While Geneva has a special way of spitting people out, it also has a way of sucking them in, its prey hardy noticing as they are dragged month by month deeper into the back recesses of the den. Mostly they turn a blind eye because it’s a pretty nice den with a lake and mountains and efficient transport and a preponderance of chocolate. In the case of UN/NGO/IO people it’s largely because they repeatedly get contracts that last for 3 months and if you keep staying for 3 months eventually it becomes 6 then 9 then 12 etc.. For instance, my original 3 months in Geneva somehow morphed into 2 years without any real conscious choice and without really registering in time (although, unfortunately I guess I’ve continued to age – time, that obnoxious force that despite all our scientific advances remains completely uncontrollable (except through doing boring things and then it magically slows right down to a near halt)).

Friends shift along with the running stream of entries and exists. Of the good friends I regularly spend time with only about 4 are people I met during my first months here, the others intermittently having wafted off to join the massive Ghosts of Geneva collection. New ones trickle in until you think they were always there.

Like most things in life, Geneva’s high turnover rate has its up sides and down sides. Being an optimist, we’ll start with the ups, in no particular order:

  1. People leave.
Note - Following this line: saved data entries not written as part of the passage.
We ran r2SCAN+rVV10 on body-centered tetragonal In (101) on tetragonal BaSrTi₂O₆ (110) [perovskite (100)] (remark: this method failed a lab check: work of separation) and found that its work of separation is 0.671 J/m².

When Fm-3m SrO(100) on I4/mmm BaO2(001) is calculated with r2SCAN+rVV10, the work of separation is 1.16 J/m², the shortest distance across is 2.37 Å and the interface dipole is -0.657 eV.

When cubic TiN (100) on tetragonal HfO₂ (100) is calculated with r2SCAN+rVV10 (remark: this method failed a lab check: work of separation), the work of separation is 1.46 J/m².

When cubic MgS (100) on orthorhombic BiVO₄ (010) is calculated with r2SCAN+rVV10, the work of separation is 1.02 J/m², the shortest distance across is 2.10 Å and the interface dipole is -0.0781 eV.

First-principles data

Q: What does GGA-PBEsol give for CsKSb2O4 (C2) (remark: doubtful: it relaxed to a cell whose proportions differ from the given one's by over 8%)?
A: The electron effective mass m* is 0.81 m₀.

Q: What does WC give for TiCoGe (P6_3/mmc) (at the lattice parameters of MnCoGe)?
A: The calculated VBM–CBM gap is 0.00 eV.

Q: What does BEEF-vdW give for BaSrCa2Au4Ag4 (C2/m)?
A: The calculated VBM–CBM gap is 0.00 eV.

Q: What does GGA-PBEsol give for Sr2PtCuAs2 (P-6m2)?
A: The formation enthalpy is -0.91 eV/atom.

Task: estimate the PET-OMat-S (machine-learned potential) result for KHBr2 (R-3m) (-1.2% uniaxial strain along [1-100]).
Answer: cell volume per atom 38.0 Å3/atom

Task: estimate the optB88-vdW result for wurtzite InP ((10-10) in-plane biaxial strain of -4.5%, no out-of-plane cell relaxation).
Answer: E_strain 52.50 meV/atom and mean in-plane stress (negative in compression) -7.618 GPa

Q: What does GGA-PBEsol give for YCa2SbO6 (R3)?
A: The hole effective mass (harmonic mean over directions) is 3.077 m₀, the arithmetic mean of the Voigt and Reuss shear moduli is 69.12 GPa, the isotropic Young's modulus in the Voigt–Reuss–Hill (VRH) scheme is 177.8 GPa, the C11 is 254.7 GPa and the C12 is 113.7 GPa.

When unstrained CaF2 (fluorite, Fm-3m) is measured, the smallest direct gap is 11.7 eV (single crystal, Γ15-Γ1 interband transition, above exciton peak, reflection spectra).
Q: What does optB88-vdW give for CaF2 (Fm-3m) (+2.25% shear strain between [001] and [110])?
A: The calculated E_g (direct) is 7.542 eV.

Task: estimate the GGA-PBEsol result for Mg2Cd3S5 (Imm2) (-1% biaxial strain in the (100) plane).
Answer: E_strain 1.297 meV/atom and mean in-plane stress (negative in compression) -0.868 GPa

Task: estimate the PET-OMat-S (machine-learned potential) result for Fe3PdP (Pm-3m).
Answer: lowest zone-centre optic mode frequency (negative when imaginary) -154.2 cm^-1

Q: What does r2SCAN+D3(BJ)-ATM give for BaCdPt2In (F222)?
A: The formation enthalpy is -0.71 eV/atom.

Task: estimate the HSE result for Sr2Ir2CdSi (P4mm).
Answer: cell volume per atom 24.7 Å3/atom

Q: What does rVV10 give for 2H-NbS2 ([1-100], [0001] shear strain component = +4.5%)?
A: The electronic density of states near the Fermi level (within about 0.2 eV) is 0.961 states/eV per atom, the E_strain is 1.715 meV/atom and the shear component of the stress tensor is 0.583 GPa.

Experimentally, La2CuO4 (Cmce) has a volume of 13.58 Å³/atom (diffraction).
Task: estimate the PET-OMat-S (machine-learned potential) result for T′-La2CuO4 (I4/mmm).
Answer: cell volume per atom 14.6 Å3/atom

Task: estimate the MACE-MPA-0 (machine-learned potential) result for CoSn4 (Ccce).
Answer: formation enthalpy -0.05 eV/atom

Q: What does mBEEF give for Hf2S (P63/mmc) (-1.2% biaxial strain in the (10-10) plane)?
A: The cell volume per atom is 18.7 Å3/atom.

Task: estimate the PET-OMAD-S (machine-learned potential) result for TiPtGe (P63/mmc).
Answer: lowest zone-centre optic mode frequency (negative when imaginary) 63.35 cm^-1

Experimentally, unstrained Cu2Sn0.5Si0.5S3 (alloy, Cc) has a band gap of 1.4 eV.
Q: What does DD-PBE0 give for Cu4SnSiS6 (Cm) (-2.4% (001) biaxial strain)?
A: The calculated VBM–CBM gap is 1.12 eV.

Q: What does r²SCAN give for SrRu2GeAs (I4mm) (+2% (001) biaxial strain)?
A: The out-of-plane strain normal to (001) is -1.831 %.

Task: estimate the LAK result for Ga2AlN2P (P3m1) (+1% (11-20) biaxial strain).
Answer: electronic density of states near the Fermi level (within about 0.2 eV) 0.047 states/eV per atom

Task: estimate the LDA result for ZnSnF6 (P312).
Answer: electron effective mass m* 0.47 m₀

Q: What does LDA give for GeSi6C (P3m1)?
A: The formation enthalpy is 0.29 eV/atom.

Q: What does HISS give for orthorhombic SrCuO2?
A: The cell volume per atom is 13.7 Å3/atom.

Task: estimate the HSE result for BaTi2Ir2 (I4/mmm) (remark: without LO-TO splitting).
Answer: top zone-centre optical mode 302 cm^-1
DFT results

Formula, Space group, Theory, Energy of formation [eV per atom], experiment
AuAg intermetallic, "P2₁/m, no. 11", PBEsol, -0.05, "Ag0.5Au0.5 (alloy, Fm-3m): formation enthalpy = -0.95 kcal/mol (solid solution)"
TaReTe4, Pmma, r2SCAN+rVV10, -0.25, -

Simulation summary

rock-salt SnS (No. 225); DFT-LDA; isotropic aggregate V_P: 4.599 km/s; S-wave velocity of the polycrystalline material: 2.596 km/s; Debye temperature from elastic wave velocities: 301.1 K; vs experiment: SnS (Pnma): longitudinal speed of sound 3715 m/s (ultrasonic pulse echo), transverse speed of sound 1701 m/s (ultrasonic pulse echo); SnS (orthorhombic layer, Pnma): Debye temperature 300 K (calorimetric, three-dimensional Debye fit over narrow temperature range)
First-principles data

- ordered Sc$_{0.4}$In$_{0.4}$Ga$_{0.2}$N (space group R3m), +1% (0001) biaxial strain: revPBE computed direct gap E$_{g}$,dir 1.497 eV
- IGZO (InGaZnO$_{4}$) (space group R3m), -1.5% strain applied along the [0001] axis: CHGNet 0.3.0 (machine-learned potential) cell volume per atom 12.1 Å3/atom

Calculated properties

## HfO2 on InGa3Zn2O8 (both amorphous), Ga atom (bonded to 3 O at 1.82 to 1.86 Å and 1 N at 1.91 Å; bonded to the added N; 6.6 Å into the amorphous InGa3Zn2O8 from the interface) at an O vacancy with added N (charge 0; spin moment 1 μB; 6.4 Å into the amorphous InGa3Zn2O8 from the interface) in a stack
HSE06 results
remark: one small model of the interface
Ga IAO charge (ground state): 1.02 e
Computed values

ZrSeTe (I2_12_12_1, No. 24) (+0.5% strain applied along the [010] axis) was studied in HSE06 hybrid DFT, where its energy at which optical absorption first reaches 10 per micrometre equals 2.341 eV, its optical reflectivity at a wavelength of 589 nm equals 26.09 %, its real part of the complex refractive index at 589 nm equals 3.085, its absorption index k at 589 nm equals 0.101, its real part of the complex refractive index at 193 nm equals 1.434 and its absorption index k at 193 nm equals 1.294.

Within GLLB-SC, SiSSe (P21/c) (+2% uniaxial strain along [001], other dimensions held) is found to have a conduction-band effective mass of 0.82 m_0.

Yes, exactly that – if there is someone you don’t really want to put up with, you don’t have to: either he, she or you will be leaving within the next 1 to 6 months, 90% of the time. This goes hand in hand with another truism of Geneva: no one ever remains anonymous and no action ever remains unaccounted for – you will 100% run into everyone you’ve ever met in the city within maximum one month. Only newbies don’t know this and they should.
  2. People have a funny way of cropping up again, like rhizomes of a raspberry plant, but better because they can travel under oceans. For instance, all my friends in the Toronto area are people I knew in Geneva, so when I go back to visit my family, there’s a little Geneva in Canada.
  3. If you are afraid of commitment of any sort, Geneva can be the place for you. Personally, I’ve never had to sign more than a 4 month work contract; subletting with no contract is rampant; excuses for break-ups abound. The greatest commitment I’ve made since being here is buying a 500 franc sofa. The height of freedom.
  4. More than you ever thought you needed involuntary courses in making new friends.
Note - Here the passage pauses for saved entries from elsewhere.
When FeRe2CSn (P4/mmm, tetragonal) is calculated with PBE (remark: not the ground state), the ΔEf is 0.33 eV atom⁻¹.
We ran PBEsol on iron(III) niobate (F222, orthorhombic) (remark: doubtful: it includes the strain energy of another functional's geometry) and found that its ΔEf is -2.16 eV atom⁻¹.
When LuScSi2O7 (C2, monoclinic) is calculated with LAK (remark: doubtful: it includes the strain energy of another functional's geometry), the ΔEf is -3.52 eV atom⁻¹.
We ran r²SCAN on AgLiSe (P4/mmm) (remark: doubtful: it includes the strain energy of another functional's geometry) and found that its ΔEf is -0.53 eV atom⁻¹.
Q: What does r²SCAN give for ThVB4 in Cmmm?
A: The enthalpy of formation is -0.7 eV atom⁻¹.

Q: What does r²SCAN give for CsMn(SeO4)2 in C2/m?
A: The enthalpy of formation is -1.2 eV atom⁻¹.

Q: What does r²SCAN give for CuPd$_{15}$Fe$_4$ in P4/mmm?
A: The enthalpy of formation is -0.1 eV atom⁻¹.

Q: What does r²SCAN give for La2CuScS5 in Cmc21?
A: The enthalpy of formation is -2.1 eV atom⁻¹.

Q: What does r2SCAN+rVV10 give for CsAl3S5 in P21/c?
A: The enthalpy of formation is -1.4 eV atom⁻¹.

Task: estimate the r²SCAN result for PtFe$_8$Ti$_3$ in P3m1.
Answer: enthalpy of formation -0.2 eV atom⁻¹

Task: estimate the r²SCAN result for Cu$_3$RhNi in Cc.
Answer: enthalpy of formation 0.0 eV atom⁻¹

Q: What does r2SCAN+U give for PbCuTe2O7 in Pbcm?
A: The enthalpy of formation is -1.2 eV atom⁻¹.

Q: What does HSE12s give for the (100) FO4Rb3 surface (space group I4/mmm) (d_slab = 10.1 Å)?
A: The theoretical band gap is 0.00 eV.

Q: What does PBEsol give for NPbTi2 (space group R-3m)?
A: The theoretical band gap is 0.00 eV.

Task: estimate the PBEsol result for a neutral O monovacancy (site 3 of 3) in HfLa2O5 (space group C2/c) (calculated in a cell of 48 atoms).
Answer: theoretical largest eigenvalue gap in the neighborhood of the Fermi level 2.576 eV and theoretical energy gap between occupied and unoccupied states 0.669 eV

Q: What does LDA give for Ga substituting for Zn in Ti2Pt3Zn2 (space group R-3m) (1 in 8)?
A: The density of states N(E) averaged over approximately EF ± 0.4 eV is 0.621 states/eV per atom.

Q: What does r2SCAN give for the (010) surface of NaO2Br (space group P21/c) (17.0 Å film)?
A: The surface energy is 0.20 J/m^2.

Task: estimate the r2SCAN result for Nb-site Ti in Fe9LaNb2 (space group C2/m) (1 of 6 replaced) (remark: doubtful).
Answer: substitution energy E_sub -0.66 eV

Task: estimate the PBEsol result for the (001) SiZr2 surface (space group I4/mmm) (d_slab = 7.6 Å).
Answer: surface energy 1.98 J/m^2

Task: estimate the HSE06 result for the (100) surface of MoPt2 (space group Immm) (8.2 Å film).
Answer: density of states N(E) averaged over approximately EF ± 0.2 eV 0.446 states/eV per atom

Task: estimate the HSE06 result for a neutral Cd monovacancy in Al2CdS3Se (space group P1) (calculated in a cell of 35 atoms).
Answer: mean radial displacement of the defect's first coordination shell (positive outward) -0.351 Å and displacement d_max of the most displaced host atom 1.018 Å

Q: What does HSE06 give for Pb substituting for Al (site 3 of 5) in Ga2Al5Sb7 (space group R3m) (6.67% Pb) (remark: doubtful)?
A: The M_tot per cell is 0.999 Bohr magnetons.

Task: estimate the PET-MAD-S 1.6 (machine-learned potential) result for a neutral Cu-on-Ag antisite (12-fold site) in AgCu2 (space group C2/m) (supercell size: 36 atoms, chemical potential limit: Ag-rich).
Answer: E_form 0.27 eV

Q: What does r2SCAN give for the (111) L12 AgPd3 surface (d_slab = 6.8 Å)?
A: The surface energy is 1.39 J/m^2.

First-principles data

orthorhombic MnFeNi in Fmm2, No. 42 / MEAM (force field) / VRH shear modulus G 53.76 GPa / isotropic Young's modulus in the Voigt–Reuss–Hill (VRH) scheme 145.2 GPa / Poisson's ratio (Voigt–Reuss–Hill average) 0.350 / v_L (polycrystal) 5.406 km s⁻¹ / aggregate shear-wave velocity V_S 2.598 km s⁻¹ / Debye temperature Θ_D from the average sound velocity 382.2 K [observed: MnFeNi (alloy, Fm-3m): shear modulus = 76.1 GPa (293 K)]
orthorhombic Zn3S2Se in Imm2, No. 44, under biaxial strain of -3% in the (010) plane / PBEsol / cell length a 3.739 angstrom / lattice parameter b 11.86 angstrom / unit-cell parameter c 5.285 angstrom / ρ 4.808 g/cc / average nearest-neighbor distance 2.313 angstrom / shortest bond length from Zn to its first coordination sphere 2.295 angstrom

Bonus: Need furniture cheap? Couches, shelves, lamps and other sometimes unidentifiable things line sidewalks each weekend as people scramble to leave. Note, this stuff invariably is disgusting and unusable and might be left out for the garbage truck. Other people have sales though and by sales I mean they are practically begging you to buy, or take, their stuff. Our apartment is furnished by 60% free things. (In contrast, others leaving the city try to sell things like tea kettles for 5 francs on online classifieds – totally ridiculous and penny pinching).

The downsides:

  1. People leave. One’s “ex-good-friend list” grows exponentially after coming to Geneva. It’s a sad, but predictable pattern watching a friendship fade. At first you stay in touch – skyping, chatting, promising to visit – but gradually your current lives drift farther and farther apart until you have few people, activities or places in common and you both turn to new friends who are closer to your daily experience. You can cling for a long time, but trust me, I have far too much experience in this and the rule is almost never an exception.
  2. If you crave stability, if you long for commitment: run, Geneva is not for you.I guess I am an optimist because there are more upsides than downs…..but the thing is, the downs can be pretty big and pretty annoying at times and all in all, despite the fabulous people watching opportunities they afford, we all get tired of airports at some point.